Mauna Loa erupted on Sunday evening for the first time in almost four decades, turning the sky a vibrant shade of red.
The Hawaiian volcano is the largest active one on Earth, having last erupted back in 1984, and is one of five volcanoes which are part of Big Island.
This is the southernmost island which makes up the Hawaiian archipelago.
While authorities are not worried about the impact it will have on local communities at the moment, they are keeping a watchful eye on the natural spectacle.
What does it look like?
Standing 4,169 metres above sea level, the eruption lit up the night sky in Hawaii, as you can see from these TikTok videos.
The National Oceanic and Atmospheric Administration also tweeted satellite images to show the heat coming from the eruption as it appeared from space along with the sulphur dioxide it has released.
Could it be dangerous?
It’s not a cause for concern right now, but the authorities are keeping a careful eye on it.

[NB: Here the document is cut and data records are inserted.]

First-principles data

## orthorhombic MgPtSi (Pnma, orthorhombic)
r2SCAN results
minimum plasma energy ħω_p over all directions: 3.03 eV
maximum directional plasma frequency ωp,max: 5.87 eV
Fermi velocity (RMS average): 7.15 10⁵ m/s
product of bulk resistivity and electron mean free path: 16.7 10⁻¹⁶ Ω m²
minimum ρλ over the transport axes: 11.5 10⁻¹⁶ Ω m²
resistivity times electron mean free path along the axis where the product is largest: 34.7 10⁻¹⁶ Ω m²

## FrFeMo2O8 (P-3)
r²SCAN+U results
magnetic moment per atom: 0.00 μ_B/atom

## Li3OsO4 (P2/c)
r2SCAN results
volumetric mass density: 6.33 g cm⁻³
E_coh per atom: 4.82 eV/atom

## orthorhombic silicon nitride imide (Cmc2₁, orthorhombic)
r2SCAN results
cell volume per atom: 10.0 Å3/atom

## hexagonal lithium barium fluoride (P6₃/mmc, hexagonal)
r2SCAN results
ΔHf: -3.79 eV/atom

## orthorhombic Ba₃Mn₉Sb₂As₆ (Imm2, orthorhombic)
r²SCAN+rVV10 results
ΔHf: -0.77 eV/atom

## tetragonal RuReO₄ (I4₁md, tetragonal)
r2SCAN results
volumetric mass density: 9.08 g cm⁻³
formation energy ΔEcp relative to the most competing phases: 85 meV atom⁻¹
E_coh per atom: 5.59 eV/atom
total density of states (TDOS) at EF: 0.53 per eV per atom

## cubic CsMgAs (P2₁3, cubic)
r²SCAN+rVV10 results
ΔHf: -0.67 eV/atom

## monoclinic KTcO(AsO₄) (C2/c, monoclinic)
PBEsol results
μ_0M (PBEsol): 0.00 T

## cubic LiAlCr₄O₈ (F-43m, cubic)
r²SCAN+U results
largest atom-resolved magnetic moment: 2.38 μ_B
saturation magnetisation μ_0M_s: 0.00 T
min(E_non-FM) − EFM: -50 meV per magnetic atom

## hexagonal TiPt₂Be (P6₃/mmc, hexagonal)
r2SCAN results
magnetic moment per atom: 0.00 μ_B/atom

## tetragonal FeBe (P4/mmm, tetragonal)
PBE results
volumetric mass density: 5.85 g cm⁻³
formation energy ΔEcp relative to the most competing phases: 63 meV atom⁻¹
E_coh per atom: 4.47 eV/atom
total density of states (TDOS) at EF: 0.90 per eV per atom

## Sr2GdTaO6 (I4/m)
HSE06 results
ΔHf: -3.21 eV/atom

## orthorhombic CsKSrBr₄ (Imma, orthorhombic)
r2SCAN results
magnetic moment per atom: 0.00 μ_B/atom

## tetragonal Ni₃Rh₄Cu (P-4m2, tetragonal)
PBE results
cell volume per atom: 12.7 Å3/atom

## orthorhombic lithium hafnate (Immm, orthorhombic)
r2SCAN results
calculated Eg: 4.62 eV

| formula | space group | case | observed | theory | remark | result |
|---|---|---|---|---|---|---|
| ε-indium monoselenide | - | (0001) in-plane biaxial strain of -1.6% | - | PET-OMAD-S+D3(BJ) (machine-learned potential) | - | wavenumber of the lowest-lying optical phonon at the Brillouin zone centre (negative if imaginary) -30.02 cm^-1 |
| rhombohedral Zr3CN | R-3, no. 148 | - | - | r2SCAN+SOC | - | density of states within about 0.2 eV of the Fermi energy 0.696 states/eV per atom |
| Sn2Ti2S7Se | - | nanosheet, uniaxially strained by +1.6% along a shortest lattice vector | - | DFT-PBEsol | doubtful | strain energy 1.293 meV per atom |
| HfWO5 | I4mm | at 3 GPa | - | DFT-PBE | - | V/N 19 Å³/atom |
| trigonal Sn2CuAu | P-3m1, no. 164 | - | - | DFT-PBEsol | without LO-TO splitting | highest phonon wavenumber at q = 0 (without LO–TO splitting) 213 cm^-1 |
| trigonal Fe2NaO3 | P-3m1, no. 164 | [1-100] axis strained uniaxially by +1.5% | unstrained Fe2NaO3 (P-3m1): volume 10.42 Å³/atom (diffraction) | DFT-PBE | not the ground state | V/N 11 Å³/atom |
| rhombohedral WNi3Li4O8 | R-3m, no. 166 | - | - | DFT-r2SCAN | - | highest spin moment of any atom 1.630 μ_B |
| CsCl-type iron monoaluminide | - | (001) in-plane biaxial strain of +2.4% | - | DFT-r2SCAN | doubtful | strain energy 13.61 meV per atom; mean in-plane stress σ∥ (positive = tensile) -11.29 GPa |
| rhombohedral YSc4N5 | R-3m, no. 166 | - | - | PET-OMAD-S (machine-learned potential) | - | bulk modulus K 194 GPa |
| tetragonal ordered MnSe0.25Te0.75 | P4mm, no. 99 | +1% (001) biaxial strain, out-of-plane dimension fixed | - | r2SCAN+rVV10 | - | magnetic moment per atom 0.0 Bohr magnetons per atom |
| orthorhombic Ga2Ag3Fe3 | Pmmm, no. 47 | - | - | DFT-PBE | - | E_form 0.2 eV per atom |
| orthorhombic NiPtCoFe | Pmmm, no. 47 | - | - | PET-OMat-S (machine-learned potential) | without LO-TO splitting | highest phonon wavenumber at q = 0 (without LO–TO splitting) 240 cm^-1 |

Lava flow is still restricted within the caldera (the hollowed out area at the top of the mountain), and therefore does not pose a threat to nearby communities.
But, warnings have been issued about volcanic ash and gas, and there has been an increase in earthquakes as a result of the eruption – that’s how authorities suspected that some volcanic activity was around the corner.
Residents have been told they have to be ready to evacuate, with lava and smoky ash already leaking out of the volcano.
There are 200,000 people living on the island, who are wary that the direction lava flows can quickly change.
The Hawaiian Volcano Observatory, part of the US Geological Survey, said: “Lava flows in the summit region are visible from Kona.
“Winds may carry volcanic gas and possibly fine ash and Pele’s hair (a type of volcanic glass) downwind.”
Mauna Loa, a name which means long mountain, is also much larger than the neighbouring Kilauea volcano, which erupted in 2018, and ruined 700 homes.
A 1950 eruption from Mauna Loa also triggered lava to travel 15 miles in less than three hours, demonstrating just how fast its lava can travel.